Yadong Yadong - 1 year ago 82
Vb.net Question

Value of Non-ASCII characters readed from txt file by using "System.IO.StreamReader.ReadLine" were modified by mistake

This looks a simple question, but I cannot find a good answer for it.
What I am doing is I read one line of a txt file, then parse it using string.substring(12, 45) to get the sub string, which is actually a piece of hex data. (It's a long story, why i get into this situation.)
The following screenshot is how it looks like in NotePad++

enter image description here

The Hex value was not encoded by any way, just using each char present a number. I would like to convert this string to a hex array. During testing I found most of the char can be converted to hex correctly. But some of them were wrong.
enter image description here

For example in the attached pic, I want to parse and get string of "00 00 02 87 50 0C". Then convert this string into hex array [0][0][0][0]0[8][7][5][0][0][C]. But the hex value "87" cannot be converted correctly.

After get a deeper look, I found it's caused by ReadLine(). During readline(), those non-ASCII characters was not being kept with original values. I did a test to read all lines one by one from input file, then write them into an output file. I can see those not-ASCII characters were changed to something else.
The code I used to read file is:

Dim fileInput As System.IO.StreamReader = New System.IO.StreamReader("d:\temp\xyz.txt")

Do While fileInput.Peek() <> -1

`Dim oneLine As String = fileInput.ReadLine()`

... blabla


So is there any way to read string line by line without change those non-ASCII character by mistake?


Answer Source

It seems you want to read some bytes from a file, after some number of lines, as binary, into a byte array.

Since your data is line-oriented with 0d 0a line-endings, it makes some sense to read it as text.
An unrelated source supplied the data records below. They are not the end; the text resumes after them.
First-principles data

We ran PET-OMAD-S (machine-learned potential) on GaBP₂ (P-4m2) (remark: doubtful: the cell and its end members may not have kept one structure) and found that its energy of mixing from BP and GaP in the F-43m structure is 203.3 meV/atom.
[DFT (r2SCAN)] (11-20) trigonal CsCdBiBr₆ surface (P312), 3.6 Å slab: electron affinity = 3.76 eV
Q: What does DFT-r2SCAN give for FeCoIr2 in Pmma?
A: The highest magnetic moment on any atom is 3.11 Bohr magnetons, the magnetization is 0.00 T, the magnitude of the spin polarization at the Fermi level is 0.0 % and the min(E_non-FM) − E_FM is -109 meV per magnetic atom.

First-principles data

formula; symmetry; functional; remark; harmonic mean of the directional hole effective masses [m_0]
delafossite CuInO₂; -; DFT (r2SCAN); doubtful; 3.233
tetragonal BaSr₂Ti₃O₉ (barium strontium titanium oxide); P4/mmm; DFT (r2SCAN); doubtful; 1.211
TaHfCN [P3m1] by PBEsol → formation energy -0.82 eV/atom
AgAu3O2 [R-3m], +1.5% biaxial strain in the (0001) plane, other dimensions held by HSE06@PBE → calculated smallest direct gap 1.967 eV
Sc3AlO6 [Cm], +1.6% uniaxial strain along [010] by PET-OMAD-S (machine-learned potential) → energy relative to the unstrained cell 2.424 meV/atom, uniaxial stress, positive in tension 4.293 GPa
Rh<sub>2</sub>Co<sub>4</sub>CuAl<sub>7</sub> [Amm2], +5.4% shear deformation between [100] and [010] by MACE-MPA-0 (machine-learned potential) → energy relative to the unstrained cell 13.81 meV/atom, shear stress 6.636 GPa
WN [P63mc], +3% biaxial strain in the (0001) plane by LDA → density of states within about 0.2 eV of the Fermi level 0.703 states/eV per atom, mean Fermi velocity 3.711 10⁵ m/s
NaAuO [P4/mmm] by SevenNet-l3i5 (machine-learned potential) → formation energy -0.71 eV/atom
PdP<sub>2</sub> [C2/c], (001) plane strained biaxially by +0.5% by PBE (remark: doubtful) → calculated smallest direct gap 0.736 eV
K<sub>3</sub>NaCrCl<sub>6</sub> [R-3m], P = 4 GPa by HSE06 → net magnetic moment 0.36 μB/atom
Mg<sub>2</sub>CdZn<sub>3</sub>O<sub>6</sub> [P3m1], (11-20) plane strained biaxially by -1% by PBE → strain normal to the (11-20) plane 0.844 %
4H-Ge, (0001) plane strained biaxially by -4.5% by PET-OMAD-S (machine-learned potential) → volume 21.3 Å³/atom; vs measured: unstrained Ge (Fd-3m): volume 22.63 Å³/atom (diffraction)
LaAlO3 [Imma], +3.6% biaxial strain in the (001) plane by GW (G₀W₀@PBEsol) → calculated smallest direct gap 5.270 eV; vs measured: unstrained LaAlO3 (perovskite, R-3c): band gap 5.6 eV
TiSiCSn [Pmm2] by PBE → net magnetic moment 0.28 μB/atom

However, since it also contains binary, you have to read it with an encoding that allows all byte values 0-255 in any order.

UTF-8 is the default for System.IO.StreamReader. It does not meet this requirement because it does not allow arbitrary ordering of all values. (It encodes some Unicode codepoints into multiple 8-bit code units and they have a particular pattern.)

You could use CP437. It allows all values 0-255 in any order and 0d is CR and 0a is LF so it is compatible with the line-endings in your data. It also encodes all characters in 1 byte.

So read to the line you want. Skip to the character position you want and take the substring to the characters that your binary data decoded to, then re-encode as CP437 to get the bytes back.

Dim encoding = Encoding.GetEncoding(437)
' get your line
Dim binaryDecodedAsCp437 = onelineDecodedAsCp437.substring(12, 45)
Dim byteArray = encoding.GetBytes(binaryDecodedAsCp437)

Since you are encoding back and forth with CP437, the original bytes will be restored.